Monday, May 21, 2018

Top-Notch Comics #2 - pt. 3

This is Stacey Knight M.D. still, even though it looks like a more nautical-themed hero's adventure. Here, we see hoodlums in 1940 are still torn between traditional sailboats and modern patrol boats.


Brass knuckles are a popular weapon for heroes in Hideouts & Hoodlums, but there is little evidence of them being used in comics. Here is a rare instance of a mobster using them.

Stacey must have surprisingly narrow hips to squeeze through a porthole. I'd give him a save vs. science or he'd do 1 point of damage to himself and get stuck.


Splash pages were rare things in 1940. The feature is Air Patrol and the narration makes it clear that this was a random encounter with at least 3 aviators.
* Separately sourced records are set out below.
C$_6$H$_8$Cl$_2$CuN$_2$ (C2/m) by HSE06 -> sizes of the largest moments within atomic spheres (Cu) 0.68 μB
Ta$_3$Cr$_8$Al (P3m1) by r2SCAN -> states at the Fermi level 0.51 per eV per atom
In$_2$SnSe$_5$ (P1) by r2SCAN+rVV10 -> bulk modulus 19 GPa
ZrTiSbAs (P-6m2) by r2SCAN -> mean interband ε2 from 800 to 2500 nm 33
Fr$_2$B$_{12}$H$_{12}$ (Fm$\bar{3}$) by r2SCAN -> nearest neighbours (B–H) 1.20 Å, nearest neighbours (Fr–H) 3.20 Å
Pd$_5$Ag$_2$ (R$\bar{3}$m) by r2SCAN -> resistivity times mean free path along worst axis 12.6 ×10⁻¹⁶ Ω m²
GdPuMn$_2$As$_2$O$_2$ (P4mm), gadolinium-155 Mössbauer spectra by r2SCAN -> isomer shift against a source in SmPd3 (Gd) 0.55 mm/s, quadrupole coupling (Gd) 7.16 mm/s, field gradient Vzz (Gd) 16.3 ×10²¹ V/m², field gradient's asymmetry (Gd) 0.03
Th$_2$H$_2$TeSe$_2$ (R$\bar{3}$m) by r2SCAN+rVV10 shifted to the HSE06 gap -> refractive index at 589 nm (across c) 3.02, refractive index at 589 nm (along c) 3.00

DFT results

γ-CuBr (F-43m); HSEsol; calculated lowest direct bandgap: 2.08 eV; ρ: 5.34 g/cm3; energy above the convex hull of competing phases: -108 meV atom⁻¹; vs observed: band gap = 2.91 eV (γ, 298 K, direct), density = 5.17 g/cm³ (zincblende)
Simulation summary

With PBEsol, we obtain for NiW (Pmm2) a theoretical density of 15.37 g/cm^3, an average nearest-neighbor distance of 2.541 angstrom, an a of 2.633 angstrom, a b of 3.700 angstrom, a c-axis lattice parameter of 8.068 angstrom and a mean bond length between the W site and its 12 nearest neighbours of 2.670 angstrom. With rSCAN, we obtain for Ni3C (Pnma) a near-Fermi-level density of states (DOS, window half-width ≈ 0.4 eV) of 0.636 states/eV per atom.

## decomposition of chemisorbed or physisorbed CH2N to surface-bound HCN and H on Co/Si-terminated CoSi(100)
rev-vdW-DF2 results
C-H distance in the transition state (breaking bond): 1.64 Å
magnitude of the transition state's imaginary frequency (rigid slab): 523 cm-1
net Bader charge on the adsorbate in the transition state: -0.39 e
zero-point correction to the forward barrier: -0.22 eV

## *HCHO → *HCO + *H on Al3Ti(110) (Al-terminated)
rev-vdW-DF2 results
C-H distance in the transition state (breaking bond): 1.76 Å
magnitude of the transition state's imaginary frequency (rigid slab): 723 cm-1
net Bader charge on the adsorbate in the transition state: -2.24 e
zero-point correction to the forward barrier: -0.21 eV

## H loss from C2H5* to give C2H4* and H* on the Al-terminated (100) facet of RuAl already carrying 9.3 Al adatoms per nm², 1.07 nm² surface supercell
rev-vdW-DF2 results
C-H distance in the transition state (breaking bond): 1.58 Å
magnitude of the transition state's imaginary frequency (rigid slab): 1245 cm-1
net Bader charge on the adsorbate in the transition state: -1.42 e
zero-point correction to the forward barrier: -0.18 eV

## the reaction CH2NH* → CHNH* + H* on Al/Ir-terminated IrAl(110)
rev-vdW-DF2 results
C-H distance in the transition state (breaking bond): 1.35 Å
magnitude of the transition state's imaginary frequency (rigid slab): 367 cm-1
net Bader charge on the adsorbate in the transition state: -0.63 e
zero-point correction to the forward barrier: -0.13 eV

It's also clear that these are Nazi planes by the swastikas, an image most comics shied away from still this early in 1940.
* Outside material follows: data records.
crystal & space group & theory & remark & heat of formation [eV atom⁻¹] \\
\hline
hexagonal LaInO$_{3}$ & P6$_{3}$/mmc, hexagonal & SevenNet-0 (machine-learned potential) & - & -2.57 \\
tetragonal TiCu$_{2}$Sb & P4/mmm, tetragonal & PET-OMAD-S (machine-learned potential) & - & -0.19 \\
ordered In$_{0.5}$Ga$_{0.5}$Al$_{2}$N$_{2}$P & Cm & MS1 & doubtful: it includes the strain energy of another functional's geometry & -0.54 \\
rhombohedral Sc$_{2}$Ru$_{3}$Ni & R$\bar{3}$m, rhombohedral & PBEsol & - & -0.40 \\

I'm struck, on this page, by how hard it is for people to hit their targets with missiles. The anti-aircraft gun is a powerful weapon, but fired by 1st level fighters, only has a 50/50 chance of hitting (less, if the modifiers for hitting moving targets at great speed, found in 1st edition, are used). The depth charges, against a stationary submarine, should have been an easy hit, but then the same modifiers could apply to dropping from above. Area of effect damage does not seem to impact vehicles, only direct hits.


I offer this page as evidence that skills, like identifying counterfeit money, need to get better as heroes gain experience, like Experience Points.


Not a bad strategy, pretending to be a delivery boy so Swift can listen outside the door of the hideout. Bad guys often happen to be saying something important just when Heroes might be listening.




Joe's not very smart. Tony just told him that there's a cop in the pit, but Tony doesn't seem at all suspicious when he sees Don Carlos below. We've long seen that disguises work really well in comic books, but even here I might give the thug a +1, or even a +2, as a common sense modifier to his save vs. plot to see through this deception.


Here's a nice dystopian future for those who like such things: a New York in the year 2000 where rocket cars race along really high overpasses without guardrails. I think they've solved overcrowding in this future!



Hmm. Now, they just left 1940 because taxis were too dangerous, but they are happy to fight to the death against overwhelming numbers of Martian invaders.

And the Earth forces are so desperate for fighters that they're willing to take in a man dressed like a Viking. This actually reminds me of so many RPG campaigns where the DM/GM/Referee/Editor had a fixed story line and tried to shoehorn all the player characters into it, even though some of the players insisted on making gonzo characters that don't fit into that story line.